§ Exercise
Find the line containing "O 9.74 2.813 11.216" in the records below. Copy exactly that line and each one after it, ending at the line containing "Hf 7.47 3.13 13.601", and nothing more.

[Dataset entries]
┏━━

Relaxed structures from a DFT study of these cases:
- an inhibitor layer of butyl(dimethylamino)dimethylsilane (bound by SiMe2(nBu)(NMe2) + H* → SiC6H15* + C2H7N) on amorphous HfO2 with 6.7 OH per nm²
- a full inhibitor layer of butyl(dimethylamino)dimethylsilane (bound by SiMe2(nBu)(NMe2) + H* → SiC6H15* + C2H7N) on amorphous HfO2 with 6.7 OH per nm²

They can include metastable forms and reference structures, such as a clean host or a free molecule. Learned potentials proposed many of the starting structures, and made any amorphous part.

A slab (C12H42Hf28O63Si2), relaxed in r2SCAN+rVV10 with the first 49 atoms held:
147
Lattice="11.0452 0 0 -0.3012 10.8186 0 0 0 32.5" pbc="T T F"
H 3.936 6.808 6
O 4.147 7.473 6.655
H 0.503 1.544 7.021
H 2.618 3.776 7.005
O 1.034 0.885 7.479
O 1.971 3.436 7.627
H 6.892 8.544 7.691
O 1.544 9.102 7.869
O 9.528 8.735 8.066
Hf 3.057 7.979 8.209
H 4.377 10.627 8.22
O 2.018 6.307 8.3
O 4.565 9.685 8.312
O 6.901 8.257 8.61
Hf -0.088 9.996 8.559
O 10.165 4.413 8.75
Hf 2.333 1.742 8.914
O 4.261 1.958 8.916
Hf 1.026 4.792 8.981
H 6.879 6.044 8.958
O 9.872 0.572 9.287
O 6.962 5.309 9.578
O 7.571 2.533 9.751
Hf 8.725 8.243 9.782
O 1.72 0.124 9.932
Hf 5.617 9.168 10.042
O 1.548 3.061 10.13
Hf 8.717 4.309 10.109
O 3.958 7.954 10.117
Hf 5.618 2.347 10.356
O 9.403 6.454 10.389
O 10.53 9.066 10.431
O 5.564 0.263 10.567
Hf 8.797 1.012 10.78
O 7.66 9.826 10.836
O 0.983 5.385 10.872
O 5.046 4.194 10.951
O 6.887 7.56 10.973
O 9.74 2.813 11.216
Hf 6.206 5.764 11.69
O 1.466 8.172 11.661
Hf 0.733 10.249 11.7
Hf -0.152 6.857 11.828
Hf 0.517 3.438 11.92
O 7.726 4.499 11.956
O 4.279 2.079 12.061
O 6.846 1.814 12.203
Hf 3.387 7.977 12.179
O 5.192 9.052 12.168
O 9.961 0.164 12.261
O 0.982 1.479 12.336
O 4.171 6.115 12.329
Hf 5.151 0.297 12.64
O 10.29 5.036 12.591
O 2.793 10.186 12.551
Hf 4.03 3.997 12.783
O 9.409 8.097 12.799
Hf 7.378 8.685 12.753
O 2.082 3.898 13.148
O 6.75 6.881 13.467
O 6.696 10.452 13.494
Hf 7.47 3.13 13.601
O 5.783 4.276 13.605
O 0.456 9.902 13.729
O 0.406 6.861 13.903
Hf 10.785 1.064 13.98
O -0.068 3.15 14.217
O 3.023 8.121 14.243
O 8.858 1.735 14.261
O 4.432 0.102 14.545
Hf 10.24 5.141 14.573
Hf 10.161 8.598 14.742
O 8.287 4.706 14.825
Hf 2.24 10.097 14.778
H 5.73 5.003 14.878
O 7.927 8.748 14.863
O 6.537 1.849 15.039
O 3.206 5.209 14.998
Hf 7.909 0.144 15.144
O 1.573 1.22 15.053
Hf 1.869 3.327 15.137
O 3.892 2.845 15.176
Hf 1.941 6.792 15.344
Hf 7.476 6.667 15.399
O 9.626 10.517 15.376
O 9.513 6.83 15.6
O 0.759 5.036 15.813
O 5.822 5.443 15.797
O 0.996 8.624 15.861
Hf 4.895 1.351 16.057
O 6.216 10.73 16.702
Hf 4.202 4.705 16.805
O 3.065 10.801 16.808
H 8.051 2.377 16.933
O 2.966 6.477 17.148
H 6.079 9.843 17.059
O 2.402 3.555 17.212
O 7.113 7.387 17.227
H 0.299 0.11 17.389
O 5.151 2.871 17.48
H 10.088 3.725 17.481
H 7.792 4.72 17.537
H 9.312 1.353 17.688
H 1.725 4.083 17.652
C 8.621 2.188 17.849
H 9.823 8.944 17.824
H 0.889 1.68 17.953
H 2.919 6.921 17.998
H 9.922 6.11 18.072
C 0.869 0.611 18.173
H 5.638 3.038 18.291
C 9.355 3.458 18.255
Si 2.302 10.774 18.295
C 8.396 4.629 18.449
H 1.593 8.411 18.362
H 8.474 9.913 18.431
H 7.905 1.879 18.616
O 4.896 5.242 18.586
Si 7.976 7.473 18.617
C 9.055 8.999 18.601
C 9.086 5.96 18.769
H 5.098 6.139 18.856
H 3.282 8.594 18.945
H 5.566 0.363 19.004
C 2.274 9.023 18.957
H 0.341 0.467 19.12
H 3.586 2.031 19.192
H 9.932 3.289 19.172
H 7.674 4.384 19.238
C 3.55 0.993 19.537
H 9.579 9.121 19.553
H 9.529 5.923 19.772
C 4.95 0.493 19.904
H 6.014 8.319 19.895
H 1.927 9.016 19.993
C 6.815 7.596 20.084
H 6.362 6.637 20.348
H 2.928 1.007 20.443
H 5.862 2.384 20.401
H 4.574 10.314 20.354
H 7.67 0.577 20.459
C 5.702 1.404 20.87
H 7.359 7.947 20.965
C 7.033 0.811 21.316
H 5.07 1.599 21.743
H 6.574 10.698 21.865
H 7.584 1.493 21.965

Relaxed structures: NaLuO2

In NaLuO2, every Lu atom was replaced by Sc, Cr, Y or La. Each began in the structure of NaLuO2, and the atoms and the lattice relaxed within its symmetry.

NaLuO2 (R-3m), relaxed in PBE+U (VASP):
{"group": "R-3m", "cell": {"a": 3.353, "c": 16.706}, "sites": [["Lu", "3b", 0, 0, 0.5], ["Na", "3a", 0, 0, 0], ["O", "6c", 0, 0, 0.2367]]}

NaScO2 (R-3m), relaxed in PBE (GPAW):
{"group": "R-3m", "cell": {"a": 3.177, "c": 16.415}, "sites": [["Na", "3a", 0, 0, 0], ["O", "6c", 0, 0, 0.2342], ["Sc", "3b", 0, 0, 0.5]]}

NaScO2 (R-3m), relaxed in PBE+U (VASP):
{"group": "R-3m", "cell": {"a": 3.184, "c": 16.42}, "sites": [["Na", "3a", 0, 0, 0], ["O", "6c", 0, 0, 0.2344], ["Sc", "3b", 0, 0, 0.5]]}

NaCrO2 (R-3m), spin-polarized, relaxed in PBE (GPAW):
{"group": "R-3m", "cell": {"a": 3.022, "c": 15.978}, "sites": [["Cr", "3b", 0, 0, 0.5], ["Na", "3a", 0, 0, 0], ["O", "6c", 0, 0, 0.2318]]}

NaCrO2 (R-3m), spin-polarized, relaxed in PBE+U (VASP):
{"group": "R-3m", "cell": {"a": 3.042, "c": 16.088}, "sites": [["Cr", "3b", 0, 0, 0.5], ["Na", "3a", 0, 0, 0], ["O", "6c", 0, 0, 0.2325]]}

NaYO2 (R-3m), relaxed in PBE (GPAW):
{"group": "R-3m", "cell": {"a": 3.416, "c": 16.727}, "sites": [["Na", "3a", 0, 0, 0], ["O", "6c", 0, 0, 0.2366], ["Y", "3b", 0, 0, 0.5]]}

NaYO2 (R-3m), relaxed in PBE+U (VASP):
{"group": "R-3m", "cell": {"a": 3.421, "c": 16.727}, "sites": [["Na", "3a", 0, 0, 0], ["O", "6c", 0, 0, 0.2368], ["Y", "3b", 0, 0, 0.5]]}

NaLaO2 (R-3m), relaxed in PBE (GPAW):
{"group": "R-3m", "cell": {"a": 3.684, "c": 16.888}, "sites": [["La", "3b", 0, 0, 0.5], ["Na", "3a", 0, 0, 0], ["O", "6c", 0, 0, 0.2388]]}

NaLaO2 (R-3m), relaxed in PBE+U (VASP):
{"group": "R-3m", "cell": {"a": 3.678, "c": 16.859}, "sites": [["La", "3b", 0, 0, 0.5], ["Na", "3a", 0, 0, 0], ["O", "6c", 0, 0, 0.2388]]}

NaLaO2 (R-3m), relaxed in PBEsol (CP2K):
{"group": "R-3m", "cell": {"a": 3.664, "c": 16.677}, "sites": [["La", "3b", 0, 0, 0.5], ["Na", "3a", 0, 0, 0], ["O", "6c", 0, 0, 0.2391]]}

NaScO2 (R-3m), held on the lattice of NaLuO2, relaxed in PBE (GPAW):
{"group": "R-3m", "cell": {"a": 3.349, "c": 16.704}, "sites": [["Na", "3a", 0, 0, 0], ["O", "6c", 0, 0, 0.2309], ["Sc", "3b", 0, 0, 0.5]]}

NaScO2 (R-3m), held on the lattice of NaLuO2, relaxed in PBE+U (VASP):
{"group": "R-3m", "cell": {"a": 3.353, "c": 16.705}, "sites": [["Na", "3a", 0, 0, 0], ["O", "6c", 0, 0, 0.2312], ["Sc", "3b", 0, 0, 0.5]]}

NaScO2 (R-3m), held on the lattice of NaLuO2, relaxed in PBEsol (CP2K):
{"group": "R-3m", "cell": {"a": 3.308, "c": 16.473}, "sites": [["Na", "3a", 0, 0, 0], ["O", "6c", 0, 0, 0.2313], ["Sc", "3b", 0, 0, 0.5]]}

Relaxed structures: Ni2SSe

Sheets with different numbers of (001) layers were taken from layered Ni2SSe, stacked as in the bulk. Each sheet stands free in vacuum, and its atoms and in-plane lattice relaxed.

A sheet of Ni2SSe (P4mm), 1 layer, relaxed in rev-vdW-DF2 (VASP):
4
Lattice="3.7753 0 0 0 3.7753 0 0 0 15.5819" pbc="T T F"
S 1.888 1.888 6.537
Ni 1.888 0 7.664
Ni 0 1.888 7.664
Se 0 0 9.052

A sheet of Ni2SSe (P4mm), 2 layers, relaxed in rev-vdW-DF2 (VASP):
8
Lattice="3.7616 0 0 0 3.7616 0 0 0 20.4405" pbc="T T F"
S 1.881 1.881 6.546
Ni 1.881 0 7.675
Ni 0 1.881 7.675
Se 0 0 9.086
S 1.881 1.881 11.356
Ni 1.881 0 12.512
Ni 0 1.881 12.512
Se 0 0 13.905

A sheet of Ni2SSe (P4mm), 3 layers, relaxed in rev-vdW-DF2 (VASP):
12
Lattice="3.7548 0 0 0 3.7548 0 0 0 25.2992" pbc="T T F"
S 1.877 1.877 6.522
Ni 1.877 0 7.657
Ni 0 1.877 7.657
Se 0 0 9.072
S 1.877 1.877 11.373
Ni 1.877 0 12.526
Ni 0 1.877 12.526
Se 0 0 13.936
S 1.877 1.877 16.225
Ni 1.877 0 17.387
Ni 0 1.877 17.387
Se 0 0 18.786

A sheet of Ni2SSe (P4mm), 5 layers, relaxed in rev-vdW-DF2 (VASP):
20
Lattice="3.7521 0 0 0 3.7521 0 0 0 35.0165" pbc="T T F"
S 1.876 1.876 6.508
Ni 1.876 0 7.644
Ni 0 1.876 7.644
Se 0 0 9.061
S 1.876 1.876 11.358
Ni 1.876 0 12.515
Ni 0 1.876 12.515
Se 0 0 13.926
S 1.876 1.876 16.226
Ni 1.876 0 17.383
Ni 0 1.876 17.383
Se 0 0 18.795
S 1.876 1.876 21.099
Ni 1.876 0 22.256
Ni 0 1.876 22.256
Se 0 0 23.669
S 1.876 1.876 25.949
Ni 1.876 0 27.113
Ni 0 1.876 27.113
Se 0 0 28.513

┗━━

§ Answer to this problem
O 9.74 2.813 11.216
Hf 6.206 5.764 11.69
O 1.466 8.172 11.661
Hf 0.733 10.249 11.7
Hf -0.152 6.857 11.828
Hf 0.517 3.438 11.92
O 7.726 4.499 11.956
O 4.279 2.079 12.061
O 6.846 1.814 12.203
Hf 3.387 7.977 12.179
O 5.192 9.052 12.168
O 9.961 0.164 12.261
O 0.982 1.479 12.336
O 4.171 6.115 12.329
Hf 5.151 0.297 12.64
O 10.29 5.036 12.591
O 2.793 10.186 12.551
Hf 4.03 3.997 12.783
O 9.409 8.097 12.799
Hf 7.378 8.685 12.753
O 2.082 3.898 13.148
O 6.75 6.881 13.467
O 6.696 10.452 13.494
Hf 7.47 3.13 13.601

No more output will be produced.